Will the Nasheed–Fayyaz pact hold?
The widespread expectation, aired across social media in the days after the vote, is that the two men will eventually diverge and that Nasheed – not Fayyaz – will seek the 2028 nomination.
Nasheed has contested every MDP presidential primary since 2007. He has not before stepped aside for another candidate while eligible to run. The field is also more crowded than previous cycles: party president Abdulla Shahid has been floated as a contender and Hulhumalé South MP Dr Ahmed Shamheed has reportedly expressed interest in running.

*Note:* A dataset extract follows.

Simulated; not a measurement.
{"series": "Pairs of a vacancy of N with a defect on a site of Si in β-Si3N4, at the charge -1", "what_changes": "the partner", "about": "These values are gathered from the members' own records, and the series may have further members that aren't given here. A pair of members is compared in the methods that have both. The methods disagree on it if two put it in opposite orders, each by more than any stated margin, and it's otherwise too close to tell if one is within that margin. Signs are counted likewise. A percentage is null where the mean size is within the margin. Agreement between methods doesn't show that they're right.", "quantities": [{"quantity": "the relaxation volume with the Fermi level tied to the valence band's edge, in Å³", "methods_and_checks": ["Plane-wave PAW DFT, from supercells' stresses, with each method on its own lattice. Against measurements, and as a share of their mean size, HSE06 missed the volumes of 12 dopants in Si, Ge, GaAs and diamond by 20% on average, the pressure shifts of 16 levels in Si, Ge, GaAs and InP by 19%, and the traceless dipoles of 6 defects in Si and diamond by 26%, with every clear sign right. Most of those levels' shifts are largely the band's own. No other host was checked, and so no oxide or nitride."], "members": [{"member": "Al on a site of Si", "HSE06": 1.8, "DD-r²SCAN": 1.9, "r²SCAN": 2.0}, {"member": "Mg on a site of Si", "HSE06": 3.2, "DD-r²SCAN": 3.2, "r²SCAN": 3.5}, {"member": "a vacancy of Si", "HSE06": -7.7, "DD-r²SCAN": -7.6, "r²SCAN": -7.3}], "agreement": {"margin": 0.7, "all methods": {"on_each_member's_sign": {"agree": 3, "disagree": 0}, "on_each_pair's_order": {"agree": 3, "disagree": 0}}, "DD-r²SCAN against HSE06": {"on_each_member's_sign": {"agree": 3, "disagree": 0}, "on_each_pair's_order": {"agree": 3, "disagree": 0}, "mean_difference": 0.0667, "mean_absolute_difference_as_percent_of_the_mean_size": 1.6, "mean_absolute_difference_in_changes_between_members_as_percent_of_their_mean_size": 0.9}, "r²SCAN against HSE06": {"on_each_member's_sign": {"agree": 3, "disagree": 0}, "on_each_pair's_order": {"agree": 3, "disagree": 0}, "mean_difference": 0.3, "mean_absolute_difference_as_percent_of_the_mean_size": 7.1, "mean_absolute_difference_in_changes_between_members_as_percent_of_their_mean_size": 1.8}}}]}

The countervailing case is that Nasheed has bound his political comeback to the reform agenda itself and that abandoning Fayyaz would forfeit the "big change" platform on which members just elected him. The tension was captured by Hassan Kurusee, an anonymous X account with a following in the tens of thousands that has become the country's loudest informal whistleblower channel. If a supermajority of members wanted Nasheed to run, he would have to consider it seriously, Kurusee posted on Sunday, adding however that the Nasheed–Fayyaz relationship should not be allowed to break down and any decision should be reached by mutual agreement.
Whether that mutual agreement survives the gap between the reform timetable and the election calendar is the central uncertainty hanging over MDP's path to 2028.